I believe his best novels are the ones in which King recognizes basic human fears and uses them relentlessly against his audience. When he began to simply write novels around a few kewl gory scenes, and do mean things simply for the sake of being mean (not to mention getting seriously long winded and losing some of his folksiness), he lost me as a regular reader.

The first movie based on a Stephen King novel I ever saw was Carrie. Apropos, eh? Note to the filmmakers: a bucket o' blood does not make a whole movie. Neither does 70 minutes of adolescent posturing and bitchiness. That wasn't at all what the novel had been about and, though I've been cynical about adaptations since seeing The Swiss Family Robinson in the theater as a child, it still bugs me when filmmakers lose EVERYTHING about a novel that works. The worst thing was, I was never scared. The novel made me think and it made me shiver. The movie did none of this. So, as far as I'm concerned, it sucked.

When Salem's Lot came out I was pumped. Here was a book that had been the highlight of my college freshman year. Now, I was going to see the movie. It sucked. Where was the development of characters from "normal citizen" to "blood sucking monster"? Where was the insidious spread death from the lurking Monster On High? Where was the heartrending story of yet another lost love for the Good Guy? I thought it was pretty pathetic that printed pages, read in a crowded dorm cafeteria scared me more than a multi million dollar movie that supposedly had the advantages of mood music (scary music REALLY gets to me) and lighting, and all the other magic tricks of horror movies.

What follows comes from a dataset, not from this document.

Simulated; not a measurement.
{"material": "P4/mbm Hf₃Ge₂(110) on Cmcm Al₂TiO₅(010)", "family": "metals on semiconductors and insulators", "design": {"substrate": "Al2TiO5", "film": "Hf3Ge2", "fit": 1}, "method": "One abrupt interface between two stoichiometric slabs in vacuum, at 0 K, with the film strained to the substrate. Indices are on the axes of each space group's standard setting. Each crystal was relaxed beforehand in r²SCAN+rVV10 in VASP. The learned potential PET-MAD ranked its faces and endings, and with D3 chose the arrangement, and but for magnetic metals and some other magnets set the film's thinning and inner displacements and each slab's far face, which DFT holds as they are. r²SCAN+rVV10 in our DFT code (PAW, 480 eV, dipole correction) relaxed up to 6 Å on each side of the interface, and the same atoms of each slab alone, for up to three pairs of endings. The values are those of the pair with the highest work of separation less the cost of its two cuts, which is the potential's less what the bare slabs gain in DFT. Band edges are those of the unstrained bulk crystals in HSE06, plus any spin–orbit shift from r²SCAN in VASP, lined up by the atoms' potentials in each slab's middle, and followed to the interface along any field there.", "check_against_measurements": {"summary": "The barriers were compared with published measurements on 249 pairs, whatever face was measured and with a pair's two barriers related by its measured gap, and were 0.45 eV off for electrons and 0.53 for holes (root mean square), with the largest misses on wide gaps. Their differences between two substrates under one metal beat predicting none, though for electrons only narrowly without the gaps of over 5 eV, but those between two metals on one substrate didn't: they were 0.44 eV off against 0.38, though 70% of those measured at 0.2 eV or more had the right sign. The works were compared with those of 62 pairs, mostly from liquid drops on ceramics or glass and then raised by 28% (the median by which the solid metals' calculated surface energies exceed their liquids' measured surface tensions), and were 0.76 J/m² too high on average, most of all on nitrides, SiC and diamond, and their differences were worse than predicting none (1.04 against 0.54 J/m²). The dipole is unchecked. Where two metals' barriers were calculated to differ by 0.65 eV or more, the measured difference was typically a third of that, so a ranking of metals is the calculation's, and may not hold in real contacts. The 25 electron barriers that were calculated at 0.6 eV or less, with 1.5 eV or more for holes, were 0.5 eV too low on average. About a fifth of the library was added after this comparison: most of its magnets, ordered alloys and semimetals, every crystal of over 24 atoms, and those with Pr, Nd or a noble gas. Eleven electron barriers with those metals, seven of them Cr's, were then 0.77 eV off, or 0.43 without Cr on BN, which was 2.2 eV too low. Three more were stopped unfinished.", "properties": {"electron barrier": {"bar": "missed, with an error in a change of substrate of 0.63 eV, against a bar of 0.40 and 1.31 for predicting no change", "least_change_taken_as_resolved": "0.65 eV"}, "hole barrier": {"bar": "missed, with an error in a change of substrate of 0.80 eV, against a bar of 0.40 and 1.71 for predicting no change", "least_change_taken_as_resolved": "0.8 eV"}}, "failed": {"a barrier's change between two metals on one substrate": "an error of 0.44 eV, against a bar of 0.40 and 0.38 for predicting no change", "work of separation": "an error in a change of 1.04 J/m², against a bar of 0.45 and 0.54 for predicting no change"}}, "known_limit": "Against measurements of liquid metals on crystals with a gap, this method's works of separation did worse than predicting no change. They are those of ideal, clean faces, and can be many times the measured ones, above all on diamond, SiC and nitrides. Our DFT code often warns that a k-mesh, which is shifted off Γ, lacks the crystal's symmetry. For 107 bulk crystals with that warning, the HSE06 gaps were within 0.1 eV of VASP's. Its effect on the slabs is untested.", "warnings": ["Nothing tests how far the two crystals would react in time, or whether this interface could be grown. Other faces, endings or oxygen contents can give very different values."], "caution": "Some of these results are doubtful; see the notes after them.", "substrate": {"formula": "Al2TiO5", "space_group": "Cmcm", "lattice_lengths_A": [3.59, 9.327, 9.641], "face": "(010)", "cells_in_the_ending": 1, "outer_planes_before_relaxing": "O₂, Al₂ at 0.9 Å, TiO₂ at 1.3 Å, O₂ at 1.9 Å", "on_the_relaxed_bare_face": "each element's outermost atom lies at a depth of 0.0 Å for O, 1.0 Å for Ti and 1.1 Å for Al", "hse06_gap_eV": 4.72, "r2scan_rvv10_gap_without_spin_orbit_coupling_eV": 3.43, "spin_orbit_coupling_included": false, "bare_ionisation_energy_eV": 9.01, "bare_electron_affinity_eV": 4.29}, "film": {"formula": "Hf3Ge2", "space_group": "P4/mbm", "lattice_lengths_A": [7.088, 7.088, 3.684], "face": "(110)", "cells_in_the_ending": 1, "outer_planes_before_relaxing": "Ge, Hf at 0.4 Å, Hf₂ at 1.2 Å, Hf at 2.0 Å", "on_the_relaxed_bare_face": "each element's outermost atom lies at a depth of 0.0 Å for Ge and 0.5 Å for Hf", "note": "The lattice lengths are the unstrained crystal's, and the bare levels the strained film's.", "bare_work_function_eV": 4.41}, "fit": "1 cell of Hf₃Ge₂(110) on 1 of Al₂TiO₅(010), with [001] along [100], in 34.6 Å² and 94 atoms; the film is strained by −2.5% and −3.8% in the plane and +3.1% along its normal", "values": {"electron_barrier_eV": 0.44, "hole_barrier_eV": 4.28, "work_of_separation_J_per_m2": 2.63, "shortest_distance_across_A": 2.2, "interface_dipole_eV": -0.33}, "standard_errors": {"electron_barrier_eV": 0.2, "hole_barrier_eV": 0.2, "interface_dipole_eV": 0.2}, "definitions": {"electron_barrier_eV": "The substrate's conduction edge less the Fermi level.", "hole_barrier_eV": "The Fermi level less the substrate's valence edge.", "work_of_separation_J_per_m2": "The energy to part the interface into two relaxed slabs, with the film still strained.", "shortest_distance_across_A": "The shortest distance between an atom of the substrate and one of the film.", "interface_dipole_eV": "How far joining raises the film's levels against the substrate's, from where a common vacuum level puts them.", "standard_errors": "Rough allowances for tied endings, a field in a slab, charge in r²SCAN's bands or a semimetal's gap on the k-mesh. They aren't statistical, and leave out the method's own error."}, "search": ["the learned potential PET-MAD, with D3's dispersion, relaxed 30 placings of 3 pairs of endings, and has a work of separation of 2.74 J/m² for this one", "Al₂TiO₅ ends, before relaxing and in one cell of its face, in O₂, Al₂ at 0.9 Å, TiO₂ at 1.3 Å, O₂ at 1.9 Å", "Hf₃Ge₂ ends, before relaxing and in one cell of its face, in Ge, Hf at 0.4 Å, Hf₂ at 1.2 Å, Hf at 2.0 Å"], "other_endings": ["in the same DFT with Hf₃Ge₂ ending in Hf₂Ge₂, Ge at 1.3 Å, Hf at 1.7 Å, Hf₂ at 2.5 Å, which ranks 0.83 J/m² behind: electron barrier 0.46 eV, hole barrier 4.26 eV, dipole −0.36 eV and work of separation 1.82 J/m², with a bare work function of 4.40 eV for Hf₃Ge₂ and Hf–O nearest across (its joined cell's furthest atom, of Ge, moved 0.12 Å; less sure, for charge in r²SCAN's own bands)", "in the same DFT with Hf₃Ge₂ ending in HfGe, Ge at 1.3 Å, Hf at 1.7 Å, Hf₂ at 2.5 Å (the cut goes through a plane of Hf₂Ge₂, and leaves it partly filled, with HfGe), which ranks 1.29 J/m² behind: electron barrier 0.42 eV, hole barrier 4.30 eV, dipole −0.40 eV and work of separation 1.30 J/m², with a bare work function of 4.31 eV for Hf₃Ge₂ and Hf–O nearest across (its joined cell's furthest atom, of Ti, moved 0.21 Å; less sure, for charge in r²SCAN's own bands)"], "bonding": "shortest distance across 2.20 Å (Hf–O, the film's atom first); contacts within 1.17 times their covalent radii and 0.7 Å of both atoms' shortest: Hf–O 17.3 per nm² at 2.20–2.49 Å, Ge–Al 5.8 per nm² at 2.61–2.62 Å, Hf–Ti 2.9 per nm² at 3.18 Å", "structure": {"cell_A": [[3.59, 0.0, 0.0], [0.0, 9.641, 0.0], [0.0, 0.0, 46.08]], "symbols": "O O Al Al Ti O O O O O O Ti Al Al O O O O Al Al Ti O O O O O O Ti Al Al O O O O Al Al Ti O O O O O O Ti Al Al O O O O Al Al Ti O O O O O O Ti Al Al O O Hf Hf Ge Ge Ge Hf Hf Hf Hf Ge Hf Hf Ge Ge Ge Hf Hf Hf Hf Ge Hf Hf Ge Ge Ge Hf Hf Hf Hf Ge", "substrate_atoms": 64, "positions_from_the_learned_potential_A": [[3.59, 3.85, 6.55], [3.59, 0.97, 6.55], [3.59, 9.21, 7.63], [3.59, 5.26, 7.62], [3.59, 2.41, 7.57], [1.79, 5.52, 7.82], [1.79, 8.95, 7.82], [3.59, 7.23, 8.27], [1.79, 2.41, 8.51], [3.59, 4.2, 9.13], [3.59, 0.62, 9.13], [1.79, 7.23, 9.09], [1.79, 0.65, 9.5], [1.79, 4.17, 9.5], [1.79, 5.93, 10.36], [1.79, 8.53, 10.37], [1.79, 3.68, 11.24], [1.79, 1.14, 11.24], [1.8, 9.1, 12.11], [1.8, 5.36, 12.11], [1.8, 2.41, 12.53], [0.0, 5.46, 12.55], [0.0, 9.0, 12.55], [1.8, 7.23, 12.99], [0.0, 2.41, 13.28], [1.8, 4.18, 13.72], [1.8, 0.64, 13.72], [0.0, 7.23, 13.74], [0.0, 0.54, 14.16], [0.0, 4.28, 14.16], [0.0, 5.95, 15.05], [0.0, 8.51, 15.05], [3.59, 3.69, 15.88], [3.59, 1.13, 15.88], [3.59, 9.1, 16.78], [3.59, 5.36, 16.78], [0.0, 2.41, 17.19], [1.8, 5.46, 17.21], [1.8, 9.0, 17.21], [0.0, 7.23, 17.65], [1.8, 2.41, 17.94], [3.59, 4.18, 18.38], [3.59, 0.64, 18.38], [1.8, 7.23, 18.4], [1.8, 0.54, 18.82], [1.8, 4.28, 18.82], [1.8, 5.95, 19.73], [1.79, 8.51, 19.73], [1.79, 3.73, 20.57], [1.79, 1.09, 20.57], [1.8, 9.06, 21.45], [1.8, 5.4, 21.45], [1.79, 2.41, 21.77], [0.0, 5.47, 21.99], [0.0, 9.0, 21.99], [1.8, 7.23, 22.3], [0.0, 2.41, 22.48], [1.79, 4.18, 23.11], [1.79, 0.64, 23.11], [0.01, 7.23, 23.08], [3.59, 0.62, 23.48], [3.59, 4.2, 23.48], [3.57, 5.91, 24.62], [3.57, 8.56, 24.62], [1.76, 5.51, 39.26], [1.76, 8.94, 39.26], [3.55, 3.64, 39.53], [3.55, 1.18, 39.53], [3.55, 7.23, 38.21], [1.76, 2.41, 37.81], [3.55, 9.63, 36.87], [3.55, 4.83, 36.87], [1.76, 7.23, 36.09], [3.56, 2.41, 35.7], [1.76, 0.79, 34.32], [1.76, 4.03, 34.32], [3.56, 8.48, 34.32], [3.55, 5.98, 34.32], [3.56, 2.41, 32.96], [1.76, 7.23, 32.56], [3.55, 4.82, 31.73], [3.56, 0.0, 31.73], [1.76, 2.41, 30.91], [3.55, 7.23, 30.51], [1.76, 5.63, 29.13], [1.76, 8.83, 29.13], [3.56, 3.69, 29.18], [3.56, 1.13, 29.18], [3.55, 7.23, 27.77], [1.76, 2.41, 27.55], [3.56, 0.01, 26.53], [3.55, 4.81, 26.53], [1.74, 7.23, 25.73], [3.56, 2.41, 25.42]], "relaxed_positions_A": [[3.59, 3.85, 6.55], [3.59, 0.97, 6.55], [3.59, 9.21, 7.63], [3.59, 5.26, 7.62], [3.59, 2.41, 7.57], [1.79, 5.52, 7.82], [1.79, 8.95, 7.82], [3.59, 7.23, 8.27], [1.79, 2.41, 8.51], [3.59, 4.2, 9.13], [3.59, 0.62, 9.13], [1.79, 7.23, 9.09], [1.79, 0.65, 9.5], [1.79, 4.17, 9.5], [1.79, 5.93, 10.36], [1.79, 8.53, 10.37], [1.79, 3.68, 11.24], [1.79, 1.14, 11.24], [1.8, 9.1, 12.11], [1.8, 5.36, 12.11], [1.8, 2.41, 12.53], [0.0, 5.46, 12.55], [0.0, 9.0, 12.55], [1.8, 7.23, 12.99], [0.0, 2.41, 13.28], [1.8, 4.18, 13.72], [1.8, 0.64, 13.72], [0.0, 7.23, 13.74], [0.0, 0.54, 14.16], [0.0, 4.28, 14.16], [0.0, 5.95, 15.05], [0.0, 8.51, 15.05], [3.59, 3.69, 15.88], [3.59, 1.13, 15.88], [3.59, 9.1, 16.78], [3.59, 5.36, 16.78], [0.0, 2.41, 17.19], [1.8, 5.46, 17.21], [1.8, 9.0, 17.21], [0.0, 7.23, 17.65], [1.8, 2.41, 17.94], [3.59, 4.18, 18.38], [3.59, 0.64, 18.38], [1.8, 7.23, 18.4], [1.8, 0.54, 18.82], [1.8, 4.28, 18.82], [1.79, 5.95, 19.73], [1.79, 8.51, 19.73], [1.79, 3.72, 20.55], [1.79, 1.1, 20.55], [1.79, 9.07, 21.46], [1.79, 5.39, 21.46], [1.79, 2.41, 21.79], [-0.01, 5.47, 21.96], [-0.01, 8.99, 21.96], [1.79, 7.23, 22.31], [-0.01, 2.41, 22.46], [1.79, 4.2, 23.08], [1.79, 0.62, 23.08], [-0.0, 7.23, 23.07], [3.58, 0.59, 23.5], [3.58, 4.23, 23.5], [3.58, 5.91, 24.61], [3.58, 8.55, 24.61], [1.77, 5.51, 39.23], [1.78, 8.94, 39.23], [3.57, 3.64, 39.5], [3.57, 1.18, 39.5], [3.57, 7.23, 38.18], [1.78, 2.41, 37.78], [3.57, 9.63, 36.84], [3.57, 4.83, 36.84], [1.78, 7.23, 36.06], [3.57, 2.41, 35.67], [1.78, 0.79, 34.29], [1.78, 4.03, 34.29], [3.58, 8.48, 34.29], [3.57, 5.98, 34.29], [3.57, 2.41, 32.93], [1.78, 7.23, 32.53], [3.57, 4.82, 31.7], [3.58, 0.0, 31.7], [1.78, 2.41, 30.88], [3.57, 7.23, 30.47], [1.78, 5.62, 29.08], [1.78, 8.84, 29.08], [3.57, 3.68, 29.14], [3.57, 1.14, 29.14], [3.57, 7.23, 27.74], [1.78, 2.41, 27.49], [3.57, 0.01, 26.51], [3.57, 4.81, 26.51], [1.78, 7.23, 25.71], [3.58, 2.41, 25.38]], "largest_force_eV_per_A": 0.077}, "notes_on_the_results": {"warnings": ["The Fermi level has reached r²SCAN's own conduction band, whose carriers hold it back, so the barriers are less sure. The edges are read just behind the relaxed atoms."]}, "run_times": ["structure search with the learned potential PET-MAD and D3 (94 atoms): 278 s on 16 vCPUs (AMD EPYC).", "r²SCAN+rVV10 potentials and edges of a bulk crystal in our DFT code (16 atoms): 7 s on 16 vCPUs (AMD EPYC).", "HSE06 band edges of a bulk crystal in our DFT code (16 atoms): 11 s on 16 vCPUs (AMD EPYC).", "r²SCAN+rVV10 relaxation of a slab in our DFT code, 7 runs (30 to 94 atoms): 52 to 1,002 s each on 16 vCPUs (Intel Xeon).", "r²SCAN+rVV10 single point of a slab in our DFT code, 7 runs (30 to 94 atoms): 45 to 442 s each on 16 vCPUs (AMD EPYC, Intel Xeon)."]}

Ironically, when I had finally determined to avoid SK movies at all cost (fool me once), things began to change. Slowly, haltingly, the films began to improve - but not all at once. The absolute nadir of SK films was yet to come.

The Shining is an absolute piece of dreck. I'm talking about the Jack Nicholson film of 1980. Yeah, I know a lot of people who were very young saw it and were scared spitless by it and now consider it one of, if not the best, horror movie ever made. *snort* Yeah. Right. What I read was a brilliantly written account of a man's slow descent into insanity and the horrifying effects on his family. What I saw was a man who is obviously rowing a leaky boat (Jack Torrence as played by Nicholson). The moment we see him striding across the lobby of The Overlook, the rational part of our brain screams, "Loony!" The kid "associates" with the Shine (psychic mental abilities) by croaking his lines and waving a finger in the air. (I kept waiting for someone to pull it.) We won't even talk about Shelley Duvall as the wife. I might burst into tears. We don't have to mention Hallorann, since he played such a minor role in the movie he might as well have been left out completely. I remember my jaw dropping when he got axed. To this day I don't understand why.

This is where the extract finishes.